EXERCISE DESCRIPTION: Scan the material below for lines with the word "expt". Reply with the count and no other words.
============================================================
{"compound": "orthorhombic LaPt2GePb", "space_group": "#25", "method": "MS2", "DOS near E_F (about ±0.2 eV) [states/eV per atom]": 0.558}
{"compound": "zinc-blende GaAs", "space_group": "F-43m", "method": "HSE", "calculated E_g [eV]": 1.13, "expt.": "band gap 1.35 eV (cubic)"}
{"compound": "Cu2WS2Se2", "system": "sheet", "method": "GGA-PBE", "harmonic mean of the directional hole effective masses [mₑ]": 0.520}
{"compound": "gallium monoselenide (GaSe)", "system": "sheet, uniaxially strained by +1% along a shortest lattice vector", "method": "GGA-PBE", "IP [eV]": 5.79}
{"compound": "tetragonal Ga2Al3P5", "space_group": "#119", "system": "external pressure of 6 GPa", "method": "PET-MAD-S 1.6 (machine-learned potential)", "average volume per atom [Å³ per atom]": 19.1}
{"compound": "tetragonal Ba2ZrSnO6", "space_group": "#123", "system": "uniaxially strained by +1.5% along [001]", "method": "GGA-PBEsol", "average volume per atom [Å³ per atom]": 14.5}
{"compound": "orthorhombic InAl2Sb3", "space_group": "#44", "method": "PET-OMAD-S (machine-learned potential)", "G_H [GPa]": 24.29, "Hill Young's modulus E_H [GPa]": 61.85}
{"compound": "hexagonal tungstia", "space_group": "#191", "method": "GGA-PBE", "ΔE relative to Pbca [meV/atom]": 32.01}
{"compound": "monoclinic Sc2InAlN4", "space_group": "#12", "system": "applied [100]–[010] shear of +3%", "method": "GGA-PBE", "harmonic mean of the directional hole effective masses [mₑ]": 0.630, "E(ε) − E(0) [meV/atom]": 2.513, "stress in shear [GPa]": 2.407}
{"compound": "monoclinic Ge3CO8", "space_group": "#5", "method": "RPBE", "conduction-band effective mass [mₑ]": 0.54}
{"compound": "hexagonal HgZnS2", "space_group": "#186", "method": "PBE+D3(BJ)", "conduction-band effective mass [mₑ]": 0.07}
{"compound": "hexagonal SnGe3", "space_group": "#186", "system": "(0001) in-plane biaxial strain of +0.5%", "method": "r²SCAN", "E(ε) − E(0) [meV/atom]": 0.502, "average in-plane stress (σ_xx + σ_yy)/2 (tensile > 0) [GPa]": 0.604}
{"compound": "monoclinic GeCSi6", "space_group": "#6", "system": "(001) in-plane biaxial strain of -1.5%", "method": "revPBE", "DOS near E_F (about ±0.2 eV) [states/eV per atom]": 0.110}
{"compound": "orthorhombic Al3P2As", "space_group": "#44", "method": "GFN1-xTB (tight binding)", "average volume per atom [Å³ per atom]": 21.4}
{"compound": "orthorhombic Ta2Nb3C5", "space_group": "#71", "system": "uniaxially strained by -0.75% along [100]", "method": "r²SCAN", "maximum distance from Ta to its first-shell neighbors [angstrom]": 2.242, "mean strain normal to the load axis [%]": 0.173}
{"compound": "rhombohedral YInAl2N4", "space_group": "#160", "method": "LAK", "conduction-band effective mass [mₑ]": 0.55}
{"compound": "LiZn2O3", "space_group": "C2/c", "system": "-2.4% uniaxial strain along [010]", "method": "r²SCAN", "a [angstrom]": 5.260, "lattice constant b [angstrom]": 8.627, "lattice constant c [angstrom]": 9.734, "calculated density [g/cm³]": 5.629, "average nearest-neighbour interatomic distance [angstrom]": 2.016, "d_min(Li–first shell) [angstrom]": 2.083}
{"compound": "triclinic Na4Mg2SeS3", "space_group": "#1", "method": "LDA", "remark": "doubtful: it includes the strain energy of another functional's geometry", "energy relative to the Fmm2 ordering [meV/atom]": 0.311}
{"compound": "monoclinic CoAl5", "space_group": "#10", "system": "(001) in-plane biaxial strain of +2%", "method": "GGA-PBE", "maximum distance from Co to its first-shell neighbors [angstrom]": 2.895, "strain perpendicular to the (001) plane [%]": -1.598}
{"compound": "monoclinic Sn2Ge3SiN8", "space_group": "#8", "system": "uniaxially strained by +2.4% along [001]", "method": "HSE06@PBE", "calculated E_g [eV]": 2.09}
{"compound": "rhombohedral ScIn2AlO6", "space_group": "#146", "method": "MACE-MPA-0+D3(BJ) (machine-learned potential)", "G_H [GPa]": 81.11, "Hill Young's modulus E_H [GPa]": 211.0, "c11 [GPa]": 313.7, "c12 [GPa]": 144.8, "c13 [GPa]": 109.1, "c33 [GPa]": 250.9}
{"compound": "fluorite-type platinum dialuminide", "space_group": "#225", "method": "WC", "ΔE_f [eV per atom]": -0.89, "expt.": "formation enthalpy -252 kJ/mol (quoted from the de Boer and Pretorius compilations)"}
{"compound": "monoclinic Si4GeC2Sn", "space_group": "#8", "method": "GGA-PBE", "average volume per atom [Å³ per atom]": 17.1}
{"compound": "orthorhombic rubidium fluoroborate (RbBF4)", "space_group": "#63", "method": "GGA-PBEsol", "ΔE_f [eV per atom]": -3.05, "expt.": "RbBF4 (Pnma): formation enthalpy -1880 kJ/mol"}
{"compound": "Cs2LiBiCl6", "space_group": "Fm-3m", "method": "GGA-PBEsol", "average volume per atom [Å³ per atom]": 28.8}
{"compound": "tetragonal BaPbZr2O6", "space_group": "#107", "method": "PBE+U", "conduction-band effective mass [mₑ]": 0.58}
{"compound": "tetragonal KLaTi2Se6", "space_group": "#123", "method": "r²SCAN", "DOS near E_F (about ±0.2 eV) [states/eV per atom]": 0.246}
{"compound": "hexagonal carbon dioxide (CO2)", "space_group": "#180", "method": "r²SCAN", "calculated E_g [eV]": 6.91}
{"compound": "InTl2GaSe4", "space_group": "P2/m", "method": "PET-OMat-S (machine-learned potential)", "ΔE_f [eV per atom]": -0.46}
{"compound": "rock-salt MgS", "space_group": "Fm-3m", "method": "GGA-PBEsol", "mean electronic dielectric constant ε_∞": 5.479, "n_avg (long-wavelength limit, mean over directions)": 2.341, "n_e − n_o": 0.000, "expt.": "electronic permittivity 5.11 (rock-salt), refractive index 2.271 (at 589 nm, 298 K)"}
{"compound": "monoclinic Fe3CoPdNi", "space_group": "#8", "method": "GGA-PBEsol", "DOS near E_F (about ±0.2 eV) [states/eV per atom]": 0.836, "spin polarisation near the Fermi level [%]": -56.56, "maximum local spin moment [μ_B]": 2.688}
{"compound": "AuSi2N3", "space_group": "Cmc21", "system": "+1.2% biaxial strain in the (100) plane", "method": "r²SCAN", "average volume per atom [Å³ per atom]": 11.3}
============================================================
OUTPUT: 4